After a late start, snow fencing is going up in Penn Forest Township.
During several earlier snowstorms this season, motorists along the Route 903 and Maury Road mountain summit could only wonder what's going on as they drove through drifting snow and could see, in the distance, a neat row of snow fencing lying in the open fields.
According to Ron Young, spokesmen for PennDOT Engineering District 5, "Snow fencing starts going up Nov. 1 and is taken down on April 15. This year, the first storm was mid-October. Our folks have not been able to schedule to get the fence up due to other requirements."
Certain properties adjacent to roads in Penn Forest Township are barren of trees, shrubs and barriers. In the summer, unless they are plantings, runoff problems occur. In the winter, they allow snow to sweep onto the roadways, making them difficult to keep clear.
According to Young, for about 15 years, PennDOT has attempted to lessen this problem by installing snow fences.
"Snow fencing is not mandatory in Pennsylvania," Young noted. "It is at the discretion of each engineering district."

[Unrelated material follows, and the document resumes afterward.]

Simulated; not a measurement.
{"series": "Cl on C's site in different crystals", "what_changes": "the host, in order of its band gap", "about": "These values are gathered from the members' own records, and the series may have further members that aren't given here. A pair of members is compared in the methods that have both. The methods disagree on it if two put it in opposite orders, each by more than any stated margin, and it's otherwise too close to tell if one is within that margin. Signs are counted likewise. A percentage is null where the mean size is within the margin. Agreement between methods doesn't show that they're right.", "quantities": [{"quantity": "the donor level, at which it stops being positive, in eV below the conduction-band bottom", "methods_and_checks": ["Each member is one guest atom in a supercell at one k-point, corrected for the cell's size, and usually by a larger cell in r²SCAN, which in narrow gaps has four. With VASP its structures were searched for in PBEsol and relaxed in r²SCAN, with rVV10 where that is named. The hybrids HSE06 and DD-RSH-CAM, in our DFT code, start from those and from each other's, and r²SCAN's levels are set against HSE06's band edges, so the three aren't independent. Spin–orbit coupling is left out. Where an element has several sites, members may be on different ones. A value that isn't settled is left out, and the members' own records have further doubts. On 104 measured levels r²SCAN was 14% of the gap off on average, which passed our mark. It missed on 3d metals on a site and in Ge. On 105 measured levels HSE06 was 13% of the gap off on average, which passed our mark. It missed on 3d metals on a site, on interstitials and in Ge. On 98 measured levels DD-RSH-CAM was 16% of the gap off on average, which passed our mark. It missed on 3d metals on a site, on interstitials, in Ge, on single acceptors, on interstitial hydrogen and on 3d metals. The tests of the method as it's run here weren't blind: the calculation, and our rules for which values count, were refined after results on those cases had been seen, though nothing was fitted to them. In earlier blind tests against measurement, all three passed our mark on hydrogen and missed it on single donors, and r²SCAN passed it on 3d metals and missed it on single acceptors. A level in the gap is never negative, so the tally of signs says nothing here."], "members": [{"member": "SiC (F-43m)", "note": "A hydrogen-like model gives it in each method.", "r²SCAN": 0.04, "HSE06": 0.04, "DD-RSH-CAM": 0.04}, {"member": "B4C (Cm)", "r²SCAN": 1.6, "HSE06": 1.63, "DD-RSH-CAM": 1.76}, {"member": "C (Fd-3m)", "r²SCAN": 2.67, "HSE06": 2.73, "DD-RSH-CAM": 2.82}], "agreement": {"margin": 0.05, "all methods": {"on_each_member's_sign": {"agree": 2, "disagree": 0, "too_close_to_tell": 1}, "on_each_pair's_order": {"agree": 3, "disagree": 0}}, "HSE06 against r²SCAN": {"on_each_member's_sign": {"agree": 2, "disagree": 0, "too_close_to_tell": 1}, "on_each_pair's_order": {"agree": 3, "disagree": 0}, "mean_difference": 0.03, "mean_absolute_difference_as_percent_of_the_mean_size": 2.1, "mean_absolute_difference_in_changes_between_members_as_percent_of_their_mean_size": 2.3}, "DD-RSH-CAM against r²SCAN": {"on_each_member's_sign": {"agree": 2, "disagree": 0, "too_close_to_tell": 1}, "on_each_pair's_order": {"agree": 3, "disagree": 0}, "mean_difference": 0.103, "mean_absolute_difference_as_percent_of_the_mean_size": 7.2, "mean_absolute_difference_in_changes_between_members_as_percent_of_their_mean_size": 6.1}}}, {"quantity": "the acceptor level, at which it turns negative, in eV above the valence-band top", "methods_and_checks": ["Each member is one guest atom in a supercell at one k-point, corrected for the cell's size, and usually by a larger cell in r²SCAN, which in narrow gaps has four. With VASP its structures were searched for in PBEsol and relaxed in r²SCAN, with rVV10 where that is named. The hybrids HSE06 and DD-RSH-CAM, in our DFT code, start from those and from each other's, and r²SCAN's levels are set against HSE06's band edges, so the three aren't independent. Spin–orbit coupling is left out. Where an element has several sites, members may be on different ones. A value that isn't settled is left out, and the members' own records have further doubts. On 104 measured levels r²SCAN was 14% of the gap off on average, which passed our mark. It missed on 3d metals on a site and in Ge. On 105 measured levels HSE06 was 13% of the gap off on average, which passed our mark. It missed on 3d metals on a site, on interstitials and in Ge. On 98 measured levels DD-RSH-CAM was 16% of the gap off on average, which passed our mark. It missed on 3d metals on a site, on interstitials, in Ge, on single acceptors, on interstitial hydrogen and on 3d metals. The tests of the method as it's run here weren't blind: the calculation, and our rules for which values count, were refined after results on those cases had been seen, though nothing was fitted to them. In earlier blind tests against measurement, all three passed our mark on hydrogen and missed it on single donors, and r²SCAN passed it on 3d metals and missed it on single acceptors. A level in the gap is never negative, so the tally of signs says nothing here."], "members": [{"member": "SiC (F-43m)", "note": "None is counted, though there may be one, in each method."}, {"member": "SiC (P6_3mc)", "note": "It isn't settled in r²SCAN.", "HSE06": 2.79, "DD-RSH-CAM": 2.94}, {"member": "B4C (Cm)", "note": "It is (0/−2) in each method.", "r²SCAN": 3.14, "HSE06": 3.04, "DD-RSH-CAM": 3.15}, {"member": "C (Fd-3m)", "r²SCAN": 3.75, "HSE06": 3.85, "DD-RSH-CAM": 4.01}], "agreement": {"margin": 0.05, "all methods": {"on_each_member's_sign": {"agree": 3, "disagree": 0}, "on_each_pair's_order": {"agree": 3, "disagree": 0}}, "DD-RSH-CAM against HSE06": {"on_each_member's_sign": {"agree": 3, "disagree": 0}, "on_each_pair's_order": {"agree": 3, "disagree": 0}, "mean_difference": 0.14, "mean_absolute_difference_as_percent_of_the_mean_size": 4.3, "mean_absolute_difference_in_changes_between_members_as_percent_of_their_mean_size": 4.7}, "r²SCAN against HSE06": {"on_each_member's_sign": {"agree": 2, "disagree": 0}, "on_each_pair's_order": {"agree": 1, "disagree": 0}, "mean_difference": 0.0, "mean_absolute_difference_as_percent_of_the_mean_size": 2.9, "mean_absolute_difference_in_changes_between_members_as_percent_of_their_mean_size": 24.7}}}, {"quantity": "formation energy from the elements at 0 K, with the Fermi level in mid-gap, in eV", "methods_and_checks": ["The guest comes from its element at 0 K, and any atom that it replaces returns to its own, so no compound limits their chemical potentials. The Fermi level is in the middle of HSE06's gap, and each method has its own lowest charge there. The elements have r²SCAN's structures and magnetic orders in each method, but for weak moments and moves worth under 0.05 eV, and any change that r²SCAN found in a larger supercell is added in each. Unless it's noted otherwise, the r²SCAN and rev-vdW-DF2 values are VASP's, shifted by our DFT code's difference from it on single points in r²SCAN. The HSE06 value comes from the same code and supercells as its levels, with no dispersion forces. The rev-vdW-DF2 value comes from single points in VASP on r²SCAN's structures and spins, at each charge within 0.5 eV of the lowest in r²SCAN. HSE06's and rev-vdW-DF2's formation energies haven't been checked against measurements."], "members": [{"member": "SiC (F-43m)", "r²SCAN": 3.24, "HSE06": 3.48, "rev-vdW-DF2": 3.19}, {"member": "SiC (P6_3mc)", "r²SCAN": 4.75, "rev-vdW-DF2": 4.7}, {"member": "B4C (Cm)", "r²SCAN": 6.66, "HSE06": 6.84, "rev-vdW-DF2": 6.31}, {"member": "C (Fd-3m)", "r²SCAN": 15.05, "HSE06": 15.23, "rev-vdW-DF2": 14.58}], "agreement": {"margin": 0.1, "all methods": {"on_each_member's_sign": {"agree": 4, "disagree": 0}, "on_each_pair's_order": {"agree": 6, "disagree": 0}}, "rev-vdW-DF2 against r²SCAN": {"on_each_member's_sign": {"agree": 4, "disagree": 0}, "on_each_pair's_order": {"agree": 6, "disagree": 0}, "mean_difference": -0.23, "mean_absolute_difference_as_percent_of_the_mean_size": 3.1, "mean_absolute_difference_in_changes_between_members_as_percent_of_their_mean_size": 4.2}, "HSE06 against r²SCAN": {"on_each_member's_sign": {"agree": 3, "disagree": 0}, "on_each_pair's_order": {"agree": 3, "disagree": 0}, "mean_difference": 0.2, "mean_absolute_difference_as_percent_of_the_mean_size": 2.4, "mean_absolute_difference_in_changes_between_members_as_percent_of_their_mean_size": 0.5}}}]}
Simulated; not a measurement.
{"formula": "Na3InSb2", "space_group": "P2_1/c", "property": "effective masses", "method": {"name": "r²SCAN+rVV10 without spin–orbit coupling or phonons, as the bare bands' conductivity masses, averaged over each edge's carriers at 300 K", "program": "The DFT code and BoltzTraP2 26.3.1", "known_error": "In our tests against HSE06 with spin–orbit coupling, r²SCAN's mean masses were 8% off for the electrons of 12 semiconductors and 13% off for the holes of nine, which were mostly too light."}, "notes": ["A carrier's mass is the harmonic mean over directions.", "The distance to the next band is the least at one k-point, among the states within 0.1 eV of the edge.", "Spin–orbit coupling on its heavy atoms can change the masses markedly.", "Coordinates of k are in the reciprocal axes of the conventional cell.", "The remaining notes are on the crystal's structure and ground state.", "Without spin–orbit coupling, a narrow gap in r²SCAN+rVV10 of a compound of Sb, Te, Hg or Tl can be too wide as well as too narrow.", "With spin–orbit coupling a gap in r²SCAN+rVV10 is usually too narrow, so it needn't be nearer the real one than the gap without."], "caution": "The crystal's structure or ground state is in some doubt; see the notes after the results.", "structure": {"cell": {"a": 10.286, "b": 7.907, "c": 16.587, "beta": 92.92}, "sites": [["Na", "4e", 0.0626, 0.0104, 0.3935], ["Na", "4e", 0.1163, 0.1527, 0.047], ["Na", "4e", 0.1769, 0.5126, 0.3628], ["Na", "4e", 0.3131, 0.0294, 0.6473], ["Na", "4e", 0.3708, 0.1531, 0.2974], ["Na", "4e", 0.4295, 0.5313, 0.6081], ["In", "4e", 0.1399, 0.6471, 0.7079], ["In", "4e", 0.375, 0.6379, 0.9573], ["Sb", "4e", 0.093, 0.2201, 0.2261], ["Sb", "4e", 0.1496, 0.7388, 0.538], ["Sb", "4e", 0.3716, 0.2287, 0.4773], ["Sb", "4e", 0.3803, 0.7428, 0.7908]], "relaxed_in": "r²SCAN+rVV10", "starting_structure": "a measured one from the Crystallography Open Database"}, "values": {"electron_mass_mₑ": 0.52, "electron_masses_by_direction_mₑ": {"along b": 0.39, "at 15° from a": 0.48, "at 15° from the normal to the ab plane": 0.87}, "electron_density_of_states_mass_mₑ": 0.8, "effective_density_of_conduction_states_at_300_K_per_cm3": 1.8e+19, "conduction_bottom_at": "near k = (0, 0.42, 0)", "distance_to_the_next_conduction_band_eV": 0.0, "hole_mass_mₑ": 0.44, "hole_masses_by_direction_mₑ": {"along b": 0.19, "at 20° from a": 0.81, "at 10° from [101]": 2.2}, "hole_density_of_states_mass_mₑ": 0.69, "effective_density_of_valence_states_at_300_K_per_cm3": 1.4e+19, "valence_top_at": "Γ", "distance_to_the_next_valence_band_eV": 0.0}, "ground_state": {"method": "r²SCAN+rVV10", "program": "dft", "energy_above_hull_meV_per_atom": 0, "magnetic_order": "none"}, "notes_on_the_results": {"notes": ["The remaining notes are on the crystal's structure and ground state.", "The ground state's band edges weren't searched for again with spin–orbit coupling, so its gap with that may be too wide."]}, "run_times": {"this_property": ["r²SCAN+rVV10 single point with band energies, 7 runs (48 atoms, 18 k-points): from 19 s (bands at 1 k-point) to 10 min (bands at 320 k-points) on 16 vCPUs (Intel Xeon), summing to 32 min.", "BoltzTraP2, band interpolation and Boltzmann transport (48 atoms, 12 bands, 631 irreducible k-points): 9 s on 4 vCPUs (Intel Xeon).", "Together these used 8.5 vCPU-hours."]}}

PennDOT currently uses a wire-tied fence of wooden slats for snow fencing. It is designed so that when the snow blows over the fence, a low pressure area forms on the downstream side of the fence. The particles of snow are sucked into the low pressure area. Because the snow accumulates on the downstream side of the fence, the fence must be set back from the road.
PennDOT tries to work with the landowners where the snow is blowing across the road. Where the property is used for farming, they wait until Nov. 1 to allow sufficient time for the crops to be harvested. This year, it turned out they waited too long. The snow came and between having crews plow the roads, having a buildup of snow on the snow fencing that had been positioned in bundles in the fields, and having a period of intense cold, PennDOT crews got a late start on installing the snow fencing.

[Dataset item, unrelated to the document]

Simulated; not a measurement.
{"material": "amorphous SiO₂/largely crystalline HfO₂ with an oxide layer of 75% Rb and 25% Ga", "family": "dipole layers between amorphous silica and largely crystalline hafnia", "design": {"dopant": "Ga", "codopant": "Rb", "share": 75}, "added_cations_1e14_per_cm2": {"Ga": 1.81, "Rb": 5.44}, "method": "Learned potentials made this structure. NEP89 quenched the two films, and PET-MAD relaxed them, and then, with every mass set to 25 u, melted the middle of the stack at 5000 K, held it at 3200 K for 4.5 ps, cooled it to 1400 K in 9 ps and then to 100 K, and relaxed it. r²SCAN in our DFT code at 500 eV (PAW, Γ point, dipole correction) then relaxed it for up to 12 steps, towards 0.12 eV/Å. Atoms tagged 0 stayed where the potentials put them, and those tagged 2 moved as one body. The undoped stacks' and crystalline oxides' values were calculated beforehand in our DFT code, with the same PAW files. A threshold shift is the vacuum step of a blank, which is the same stack with a layer of HfO₂, less this stack's.", "check_against_measurements": {"summary": "This method missed its check against measured shifts twice. At first, against the stack with no layer, only three of La, Al, Y, Mg and Sc had the right sign, where four were asked. The blank was brought in after that, and Ti, Ta, Sr and three lanthanides were tried, the last with Y standing in for them in the melt. Differences between layers were then 0.32 V off (root mean square), where 0.25 was allowed and predicting no change gives 0.44. Against the blank, ten of the 11 shifts were too negative, and two of the three measured as positive weren't reproduced. The most negative shift was about twice the largest reported for it, and for the four new elements with negative measured shifts, differences were no better than predicting none. So the check supports a large change's direction, and not its size. Most measured doses are unknown, and two values are inferred from abstracts. The other elements, and the gap, thickness and energy, are unchecked.", "properties": {"threshold shift": {"bar": "missed, with differences between layers 0.32 V off, where 0.25 was allowed and predicting no change gives 0.44, and two of three measured positive shifts not reproduced", "least_change_taken_as_resolved": "0.75 V"}}}, "limits": "There is no silicon channel, gate metal or fixed charge, and the layer was put at the interface by hand. The potentials have no explicit long-range electrostatics. PET-MAD's energies favour large dipoles more than r²SCAN's do, so it probably exaggerates differences between layers. The slab's free faces can set its gap. The melt's height is fixed by an assumed volume for each oxide, which the added thickness mostly repeats.", "zero_of_the_shifts": "The blank only adds HfO₂ to HfO₂, which should shift nothing, yet its vacuum step lies 0.26 ± 0.05 V from that of the stack with no layer, for an unknown cause. So the zero of these shifts is unsure by about that much, and those from the blank were mostly more negative than the measured ones.", "cells": 125, "threshold_shift_V": {"mean": -1.394, "standard_error": 0.114}, "added_thickness_angstrom": {"mean": 2.708, "standard_error": 0.028}, "slab_gap_r2SCAN_plus_HSE06_opening_eV": {"mean": 4.183, "standard_error": 0.071}, "energy_per_cation_from_crystalline_oxide_eV": {"mean": -1.465, "standard_error": 0.03}, "single_cells_shifts_V": [-1.61, -3.23, -0.44, -0.81, -4.79, -0.43, -2.26, -0.81, -2.73, -1.45, -4.25, -2.37, -1.18, -2.89, -1.39, -1.83, -1.66, -1.76, -1.59, -1.98, -1.84, -0.64, -1.08, -0.38, -2.24, 0.5, -1.18, -2.31, -0.12, -0.64, -2.39, -4.51, 0.78, -0.95, -1.89, -1.65, -0.73, -0.38, -2.98, -0.34, -1.03, -0.03, -3.36, -4.4, -0.79, -0.01, -2.11, -1.41, -0.57, -0.57, -0.52, -2.54, -0.86, -1.11, -1.3, -1.14, -2.24, -0.37, -0.86, -1.28, -2.24, -0.91, -2.51, -1.45, 0.51, -0.71, -1.3, -1.85, -1.21, -0.31, -4.24, 0.6, -0.01, -2.96, -3.01, 0.13, -0.51, -3.13, -2.21, -2.62, 2.52, -1.58, -2.36, -1.4, 0.01, -1.53, -3.28, -2.76, -0.69, 0.16, -1.2, -1.78, -0.75, -2.78, -1.38, 0.77, 0.91, -2.52, -2.43, -0.91, 0.16, -2.58, -2.09, -0.32, -1.37, -0.15, 0.84, -0.13, -2.53, -1.56, -1.78, -1.1, 1.0, -1.86, -1.72, -1.06, -1.77, 0.08, 0.07, -0.6, -2.42, -2.36, -4.38, -0.44, -2.27], "report": "Means over 125 cells, each ± its standard error. Learned potentials melted, quenched and relaxed them, and r²SCAN relaxed their middles further.\nLeft out: 3 because an atom of the melt reached an outer face.\nThreshold shift from the blank: −1.39 ± 0.11 V. Single cells scatter by 1.28 V, with quartiles of −2.26, −1.37 and −0.52 V.\nThat is a dipole of −0.51 ± 0.04 D for each added cation, counted positive where the hafnia's side is positive.\nFrom the stack with no layer, the shift would be −1.13 ± 0.12 V. The check against measurements didn't settle which zero is better.\nFormal ionic charges on the same atoms, with no electronic screening, would give −1.82 ± 0.34 V from the blank.\nIn 4 of the cells, HSE06 at fixed atoms moves the shift by −0.04 ± 0.02 V. That isn't included.\nNo measured shift was compared for Ga.\nNo measured shift was compared for Rb.\nGa: effective coordination number 4.0, with Ga–O bonds of 1.86 Å. Of its oxygens, 31% also bind Si and 67% Hf. Its depths have a standard deviation of 1.8 Å.\nRb: effective coordination number 5.6, with Rb–O bonds of 2.92 Å. Of its oxygens, 59% also bind Si and 46% Hf. Its depths have a standard deviation of 2.0 Å.\nAgainst the stack with no layer, Si–O–Si bridges change by +1.0 ± 0.2 a cell, and oxygens on just one Si by −1.8 ± 0.3. Against the blank, whose HfO₂ itself opens about two bridges, they change by +3.1 ± 0.2 and −5.9 ± 0.3.\nThickness added to the stack with no layer: +2.71 ± 0.03 Å. The melt was held 2.64 Å taller, by an assumed 36.4 Å³ for each added cation with its oxygen, so this thickness mostly repeats an input.\nGap of the whole slab: 4.18 ± 0.07 eV, against 5.09 in the blank. It is r²SCAN's mean of 3.18 eV, plus the 1.00 eV that HSE06 adds in 4 of the cells.\nIn r²SCAN the highest filled state lies 94% on O, with 21% in the two unmelted outer layers. In r²SCAN the lowest empty state lies 56% on O, 17% on Hf, 15% on Si, 9% on Rb, with 46% in the two unmelted outer layers. A state's shares are as our DFT code divides it among the atoms, and another division would give other shares.\nEnergy to take in a cation from Ga₂O₃ (space group 12, relaxed in r²SCAN in VASP) and Rb₂O (space group 225, relaxed in r²SCAN in VASP): −1.47 ± 0.03 eV. It includes what the fast quench leaves in the glass.\nr²SCAN's root mean square force on the melted atoms was 0.32 eV/Å before it relaxed them. The largest force left in a cell has a median of 0.09 eV/Å, and is at most 1.27.", "run_times": ["melt and quench of 2 cells with the learned potential PET-MAD, 64 runs (158 atoms): 2,617 to 5,335 s each on 4 vCPUs (AMD EPYC, Intel Xeon).", "r²SCAN relaxation in our DFT code, 125 runs (158 atoms): 124 to 1,173 s each on 16 vCPUs (AMD EPYC, Intel Xeon).", "HSE06 single point in our DFT code, 4 runs (158 atoms): 615 to 832 s each on 16 vCPUs (Intel Xeon)."]}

In the future, PennDOT hopes to work with property owners to establish natural snow fencing such as plantings for residences, and not harvesting several rows of corn on farms. This approach would have the snow barriers in place even if there is an early snowfall while reducing PennDOT's labor to transport, install and remove the fencing.
According to Penn Forest Township, there were reports of poor traction and an accident related to the blowing snow. Young said PennDOT is looking into that, but meanwhile, while the weather has become milder, they are installing the snow fencing.
Young also said the delay in installing the snow fencing had nothing to do with the Pennsylvania budget cuts.
"Our funding is separate from the general budget," he said. "Our income comes from gasoline taxes, vehicle registration fees, and driver's license fees."
Young said that this has been a busy winter season for PennDOT but they are prepared with sufficient salt and aggregate, and a fleet of vehicles for any foreseen snow emergency.